Nice idea. Note that we now have an ocr server running Tesseract.
It is linked to Proofreadpage (and it works erratically)
Questions : are the bbox coordinates generated by the ocr engine ?
in that case, what happense if the ocr outputs an incorrect number
of lines ?
also, I think you do need a javascript hack for the edit box;
what happens if the user creates a new line ?
Thomas
Gregory Maxwell wrote:
What I'd like to do is
leave invisible markup generated by the ocr software in the page text,
like this:
<span class='ocr_line' title='bbox 551 4202 2666 4278 1'>The first
experiments were made on the absorption of carbonic</span> <span
class='ocr_line' title='bbox 474 4281 2668 4355 1'>acid gas by water:
and here a singular disagreement was observed</span> <span
class='ocr_line' title='bbox 471 4360 2668 4433 1'>in the first
trials
made under exactly the same circumstances.

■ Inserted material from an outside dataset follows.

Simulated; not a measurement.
{"material": "amorphous SmYO₃ on GaN", "family": "amorphous insulators on GaN and silicon carbide", "design": {"channel": "GaN", "host": "Sm", "guest": "Y", "share": 0.5, "nitrogen": 0}, "what": "one cell of amorphous SmYO₃", "formula": "Sm19Y19O57", "method": "Quenched from the melt with the learned potential PET-MAD, which also gave the vibrations, and relaxed with its cell in r²SCAN (our DFT code). The gap with vibrations is from one snapshot, so its difference from the gap at rest is noisy. A gap is at Γ. It passes over one filled level for every 20 anions, and up to as many empty ones that are spread over fewer than ten atoms. The optical permittivity is from r²SCAN in VASP.", "check_against_measurements": {"summary": "Barriers for holes were compared with 18 photoemission values from three groups, mostly of simple oxides on GaN. A change of insulator within one group's values was 0.63 eV off, against 1.03 eV for predicting no change, but among the metal oxides alone it was hardly better than predicting no change. Barriers for electrons failed the same check (1.6 eV off, no better than no change), and oxynitrides, the interface's own dipole and the other properties are unchecked.", "properties": {"barrier for holes": {"bar": "missed, with an error in a change of 0.63 eV, where 0.5 was allowed and predicting no change gives 1.03", "least_change_taken_as_resolved": "0.65 eV"}}, "failed": {"barrier for electrons": "an error in a change of 1.63 eV, against a bar of 0.50 and 1.60 for predicting no change"}}, "known_limit": "Against 12 measured cases on GaN and SiC, ten of this method's conduction edges were within about 0.8 eV, as often high as low. MgO's was about 3 eV too low, and that of an oxide of Al and Ti 1.5 eV too high. So a change in the barrier for electrons between insulators was no better than predicting none. Where our DFT code holds a lanthanide's 4f shell in the core, it uses pslibrary's PAW files with an added f projector. That projector was set by agreement with VASP, so a repeat in VASP isn't wholly independent.", "caveats": ["The learned potential treated Sm as Y. DFT has Sm with its 4f shell in the core, so the edges leave out any 4f levels.", "By our own rule, a cell is partly crystallised if its cations' strongest Bragg peak is over half a perfect crystal's. Glassy ones have 0.15 to 0.4 of it, and some lie between.", "The hybrid's gaps of these glasses can miss those of real films by about 2 eV either way. Silica's is 9.9 eV against a measured 8.9 (Afanas'ev and Stesmans, 2000), and MgO's barriers on GaN are 2.3 eV for holes and 0.1 for electrons, against a measured 1.2 and 2.8 (Supardan and colleagues, 2019)."], "quench_ps": 13.8, "partly_crystallised": false, "density_g_cm3": 5.953, "optical_permittivity_zz": 3.865, "gap_ev": {"r2scan": 3.95, "hse06": 4.923, "dielectric_dependent_pbe0": 5.733, "dielectric_dependent_pbe0_with_vibrations": 5.579}, "cations": {"Sm": {"anions_around": 6.053, "median_bond_angstrom": 2.35}, "Y": {"anions_around": 5.842, "median_bond_angstrom": 2.273}}, "largest_force_left_ev_angstrom": 0.022, "structure_from_learned_potential": {"lattice_angstrom": [[11.366, 0.0, 0.0], [0.0, 11.366, 0.0], [0.0, 0.0, 11.366]], "sites_fractional": [["O", 0.8838, 0.011, 0.3249], ["Y", 0.0188, 0.1231, 0.7245], ["Y", 0.5019, 0.3007, 0.8763], ["O", 0.104, 0.6277, 0.3848], ["Sm", 0.0016, 0.1301, 0.1842], ["Sm", 0.6753, 0.2223, 0.6559], ["O", 0.4288, 0.0179, 0.4945], ["O", 0.8256, 0.1484, 0.7575], ["O", 0.8053, 0.328, 0.5425], ["O", 0.208, 0.0362, 0.7444], ["Sm", 0.7613, 0.9226, 0.2019], ["O", 0.1567, 0.5049, 0.8586], ["Y", 0.0419, 0.6769, 0.5867], ["O", 0.8301, 0.6613, 0.9762], ["Y", 0.0414, 0.8283, 0.3164], ["Sm", 0.2922, 0.6887, 0.4711], ["Sm", 0.1834, 0.574, 0.2039], ["O", 0.3483, 0.672, 0.2686], ["Sm", 0.6685, 0.4285, 0.394], ["O", 0.628, 0.6138, 0.304], ["Y", 0.8399, 0.4668, 0.6672], ["Sm", 0.2742, 0.0141, 0.3549], ["O", 0.8588, 0.5157, 0.3508], ["O", 0.3885, 0.4348, 0.7664], ["O", 0.1402, 0.2337, 0.0831], ["O", 0.6707, 0.8675, 0.3826], ["O", 0.2379, 0.9446, 0.9809], ["O", 0.1301, 0.9872, 0.2207], ["Y", 0.0323, 0.4343, 0.3985], ["O", 0.3163, 0.4892, 0.0957], ["Sm", 0.3123, 0.3009, 0.1607], ["O", 0.6995, 0.2534, 0.3265], ["O", 0.1295, 0.7549, 0.1383], ["O", 0.2632, 0.259, 0.5703], ["O", 0.9574, 0.0764, 0.553], ["O", 0.518, 0.7592, 0.1041], ["O", 0.0207, 0.5113, 0.0881], ["O", 0.7005, 0.5587, 0.5511], ["Y", 0.5451, 0.8889, 0.5912], ["Y", 0.7002, 0.2684, 0.1325], ["Sm", 0.0033, 0.6117, 0.8963], ["Sm", 0.5218, 0.5143, 0.6374], ["O", 0.6275, 0.6757, 0.8225], ["O", 0.6572, 0.2255, 0.9547], ["O", 0.539, 0.3605, 0.5228], ["Y", 0.016, 0.344, 0.9696], ["O", 0.2096, 0.4075, 0.3082], ["Sm", 0.5337, 0.815, 0.9123], ["Y", 0.5107, 0.542, 0.1562], ["O", 0.0376, 0.4746, 0.5889], ["O", 0.4908, 0.3897, 0.2648], ["O", 0.3451, 0.7354, 0.9284], ["O", 0.8881, 0.4447, 0.8599], ["O", 0.5179, 0.4812, 0.9697], ["O", 0.6454, 0.0747, 0.1841], ["Y", 0.8563, 0.1883, 0.4256], ["Sm", 0.3359, 0.545, 0.9151], ["O", 0.1179, 0.27, 0.8073], ["O", 0.3664, 0.2308, 0.9889], ["O", 0.5051, 0.1746, 0.731], ["Sm", 0.5575, 0.1072, 0.3495], ["O", 0.8793, 0.2369, 0.067], ["O", 0.369, 0.1853, 0.314], ["O", 0.4048, 0.9301, 0.2531], ["Y", 0.7689, 0.6876, 0.422], ["Sm", 0.8255, 0.9479, 0.513], ["Y", 0.2072, 0.4091, 0.6873], ["O", 0.8619, 0.7543, 0.2456], ["Y", 0.5145, 0.7774, 0.3084], ["O", 0.0456, 0.7978, 0.8566], ["O", 0.2117, 0.7173, 0.6524], ["O", 0.6802, 0.0867, 0.5124], ["Y", 0.3545, 0.1097, 0.645], ["O", 0.4381, 0.8961, 0.7505], ["Sm", 0.2138, 0.13, 0.929], ["O", 0.9286, 0.788, 0.4814], ["Y", 0.7918, 0.7815, 0.8067], ["O", 0.7074, 0.466, 0.1128], ["O", 0.907, 0.6458, 0.7187], ["O", 0.894, 0.9832, 0.0859], ["O", 0.7265, 0.8469, 0.6401], ["Y", 0.363, 0.3557, 0.4295], ["Sm", 0.3163, 0.8244, 0.1146], ["Y", 0.05, 0.8994, 0.0155], ["Sm", 0.7028, 0.5143, 0.9171], ["O", 0.7032, 0.9159, 0.9143], ["Sm", 0.8536, 0.5834, 0.1614], ["O", 0.9928, 0.2615, 0.3245], ["O", 0.0167, 0.0691, 0.912], ["O", 0.3339, 0.5101, 0.5428], ["O", 0.476, 0.737, 0.5021], ["Sm", 0.2475, 0.8462, 0.7923], ["O", 0.6553, 0.4087, 0.7511], ["Y", 0.7998, 0.0893, 0.9359], ["O", 0.1935, 0.8569, 0.4308]]}, "structure_after_r2scan": {"lattice_angstrom": [[11.281, 0.007, -0.19], [0.007, 11.638, 0.215], [-0.19, 0.215, 11.604]], "sites_fractional": [["O", 0.8744, 0.0181, 0.3243], ["Y", 0.015, 0.127, 0.7262], ["Y", 0.5022, 0.3036, 0.8731], ["O", 0.1009, 0.6253, 0.3815], ["Sm", 0.0025, 0.1321, 0.1903], ["Sm", 0.6691, 0.2231, 0.6508], ["O", 0.4287, 0.0128, 0.5041], ["O", 0.8254, 0.1554, 0.7594], ["O", 0.81, 0.3278, 0.5394], ["O", 0.2037, 0.0409, 0.7449], ["Sm", 0.7525, 0.9229, 0.1927], ["O", 0.1587, 0.4903, 0.8609], ["Y", 0.0371, 0.6678, 0.5866], ["O", 0.8322, 0.6589, 0.9719], ["Y", 0.0413, 0.8192, 0.3122], ["Sm", 0.287, 0.683, 0.4736], ["Sm", 0.1831, 0.5725, 0.2025], ["O", 0.3424, 0.6802, 0.2749], ["Sm", 0.6713, 0.4248, 0.3883], ["O", 0.6279, 0.6147, 0.2998], ["Y", 0.8407, 0.4641, 0.6652], ["Sm", 0.2723, 0.0114, 0.3607], ["O", 0.8653, 0.5157, 0.3507], ["O", 0.3911, 0.4381, 0.7635], ["O", 0.1443, 0.233, 0.0817], ["O", 0.6696, 0.8627, 0.3849], ["O", 0.2287, 0.9436, 0.9783], ["O", 0.1315, 0.9761, 0.2184], ["Y", 0.035, 0.4303, 0.4041], ["O", 0.3234, 0.5, 0.0957], ["Sm", 0.3204, 0.3067, 0.1608], ["O", 0.7011, 0.2502, 0.3186], ["O", 0.1178, 0.7543, 0.1334], ["O", 0.2643, 0.2568, 0.575], ["O", 0.9585, 0.076, 0.5576], ["O", 0.5202, 0.7647, 0.1119], ["O", 0.0248, 0.5055, 0.0803], ["O", 0.7098, 0.5581, 0.5443], ["Y", 0.5402, 0.8777, 0.5946], ["Y", 0.7054, 0.2677, 0.1277], ["Sm", 0.0106, 0.6121, 0.8943], ["Sm", 0.5226, 0.5202, 0.6272], ["O", 0.6242, 0.6828, 0.8257], ["O", 0.6636, 0.2348, 0.9499], ["O", 0.5401, 0.361, 0.5224], ["Y", 0.0219, 0.3453, 0.9646], ["O", 0.2086, 0.4057, 0.3107], ["Sm", 0.5373, 0.8225, 0.9146], ["Y", 0.5173, 0.5425, 0.1526], ["O", 0.0378, 0.4733, 0.5901], ["O", 0.4867, 0.3994, 0.2696], ["O", 0.3412, 0.7423, 0.9324], ["O", 0.892, 0.4468, 0.857], ["O", 0.5192, 0.4733, 0.9723], ["O", 0.6421, 0.0826, 0.1711], ["Y", 0.856, 0.187, 0.4288], ["Sm", 0.3407, 0.551, 0.9084], ["O", 0.1165, 0.2689, 0.8055], ["O", 0.3752, 0.2361, 0.9913], ["O", 0.4965, 0.1779, 0.7373], ["Sm", 0.5593, 0.0991, 0.3442], ["O", 0.8831, 0.239, 0.0625], ["O", 0.3715, 0.187, 0.3198], ["O", 0.4113, 0.9318, 0.2637], ["Y", 0.7754, 0.6811, 0.4108], ["Sm", 0.8268, 0.9423, 0.5131], ["Y", 0.2101, 0.4029, 0.6883], ["O", 0.8612, 0.7543, 0.243], ["Y", 0.514, 0.7699, 0.3131], ["O", 0.0214, 0.8091, 0.855], ["O", 0.2048, 0.7053, 0.6645], ["O", 0.683, 0.0908, 0.5086], ["Y", 0.3541, 0.1025, 0.6481], ["O", 0.4321, 0.9003, 0.7458], ["Sm", 0.2183, 0.1325, 0.93], ["O", 0.9292, 0.7816, 0.4761], ["Y", 0.8008, 0.7856, 0.8114], ["O", 0.7084, 0.4648, 0.1187], ["O", 0.9043, 0.6441, 0.7158], ["O", 0.8952, 0.9908, 0.09], ["O", 0.7225, 0.8608, 0.6548], ["Y", 0.3604, 0.3499, 0.4338], ["Sm", 0.3135, 0.8288, 0.1188], ["Y", 0.0403, 0.9037, 0.0136], ["Sm", 0.7049, 0.5126, 0.9126], ["O", 0.7167, 0.9157, 0.9215], ["Sm", 0.8607, 0.5832, 0.158], ["O", 0.9919, 0.2637, 0.3312], ["O", 0.012, 0.0713, 0.9111], ["O", 0.3252, 0.5002, 0.5398], ["O", 0.4807, 0.7229, 0.5096], ["Sm", 0.2366, 0.8497, 0.7922], ["O", 0.6578, 0.4126, 0.745], ["Y", 0.8032, 0.0964, 0.9355], ["O", 0.1872, 0.8526, 0.4365]]}, "run_times": ["r²SCAN and HSE06 on the channel's crystal in our DFT code (4 atoms): 11 s on 16 vCPUs (Intel Xeon).", "melt, quench and vibrations of the glass with PET-MAD, 6 runs (95 atoms): 977 to 1,296 s each on 4 vCPUs (AMD EPYC, Intel Xeon).", "r²SCAN relaxation of the glass in our DFT code, 6 runs (95 atoms): 99 to 874 s each on 16 vCPUs (AMD EPYC, Intel Xeon).", "levels of the glass in our DFT code, once with HSE06 and twice with dielectric-dependent PBE0, 6 runs (95 atoms): 330 to 660 s each on 16 vCPUs (Intel Xeon).", "melt and quench of the insulator on the channel with PET-MAD, 10 runs (277 atoms): 821 to 1,346 s each on 16 vCPUs (AMD EPYC).", "r²SCAN relaxation of the stack in our DFT code, 10 runs (367 atoms): 501 to 1,569 s each on 16 vCPUs (AMD EPYC, Intel Xeon)."]}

It</span>
From this the ocred text could be corrected, and
markup could be
added, but I could still take the output and apply it back to the
original document. If people feel this would frustrate editing too
much we could make some Javascript hacks to the edit box to reduce the
span tags to nothing more than an immutable <S marker.
Would this be acceptable?